From 4f0615b4b423683db0456ff9024e3f09b34b8436 Mon Sep 17 00:00:00 2001
From: IRainman <a.rainman@gmail.com>
Date: Mon, 7 Apr 2025 23:21:29 +0300
Subject: [PATCH] Reduce register pressure and cleanup interface for standard.

---
 include/fast_float/ascii_number.h     | 39 +++++++++++++--------------
 include/fast_float/digit_comparison.h | 32 +++++++++++-----------
 include/fast_float/float_common.h     | 38 ++++++++++++++------------
 3 files changed, 56 insertions(+), 53 deletions(-)
diff --git a/include/fast_float/ascii_number.h b/include/fast_float/ascii_number.h
index 1edfc42..9236eca 100644
--- a/include/fast_float/ascii_number.h
+++ b/include/fast_float/ascii_number.h
@@ -260,7 +260,7 @@ enum class parse_error {
 };
 
 template <typename UC> struct parsed_number_string_t {
-  int64_t exponent{0};
+  int16_t exponent{0};
   uint64_t mantissa{0};
   UC const *lastmatch{nullptr};
 #ifndef FASTFLOAT_ONLY_POSITIVE_C_NUMBER_WO_INF_NAN
@@ -293,11 +293,11 @@ template <bool basic_json_fmt, typename UC>
 fastfloat_really_inline FASTFLOAT_CONSTEXPR20 parsed_number_string_t<UC>
 parse_number_string(UC const *p, UC const *pend,
                     parse_options_t<UC> const &options) noexcept {
-  // V2008 Cyclomatic complexity:    59.
+  // Cyclomatic complexity https://en.wikipedia.org/wiki/Cyclomatic_complexity
   // Consider refactoring the 'parse_number_string' function.

= AIM OF THE EXERCISE =
List the full path of every file in the patch's change summary, together with the number given after the vertical bar for each.

= DATA =

Calculated properties

Ga2AsSb (Pmn21), Al_Ga (next to 1 As and 3 Sb), 1 out of 16 by BEEF-vdW -> calculated ε(lowest unoccupied) − ε(highest occupied) 0.023 eV
skippenite (Bi2Se2Te) (R-3m), Lu substituting for Bi, 7.14% Lu by HISS+SOC (remark: doubtful) -> calculated ε(lowest unoccupied) − ε(highest occupied) 0.680 eV
Pb2Sn4S3Se3 (P2/m), Ga_Sn (site 1 of 2), 1 out of 8 by DFT (r2SCAN) -> calculated ε(lowest unoccupied) − ε(highest occupied) 0.000 eV
InGa5P2As4 (Pmm2), neutral As vacancy (site 4 of 4), 24-atom cell by DFT (PBEsol) -> calculated ε(lowest unoccupied) − ε(highest occupied) 0.000 eV
Co3C2Se2O10 (C2/m), Fe_Co (site 1 of 2), 1 out of 6 by hybrid DFT (HSE06) -> calculated ε(lowest unoccupied) − ε(highest occupied) 2.714 eV, total magnetization of the cell 19 μB, largest local magnetic moment (spin contribution) 3.596 μB
InGa5As3Sb3 (Pmm2), neutral As vacancy (site 3 of 3), 24-atom cell by MS0 -> calculated ε(lowest unoccupied) − ε(highest occupied) 0.000 eV
K2Li2RhO4 (C2/m) by SCAN (remark: doubtful: the k-points may have missed a band edge, or a crossing of bands) -> calculated ε(lowest unoccupied) − ε(highest occupied) 0.016 eV
Sr4AuN2I (R-3m), V_Au^{0}, supercell size: 32 atoms by hybrid DFT (HSE06) (remark: doubtful) -> calculated ε(lowest unoccupied) − ε(highest occupied) 0.313 eV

= WRITTEN RESPONSE =
- include/fast_float/ascii_number.h: 39
- include/fast_float/digit_comparison.h: 32
- include/fast_float/float_common.h: 38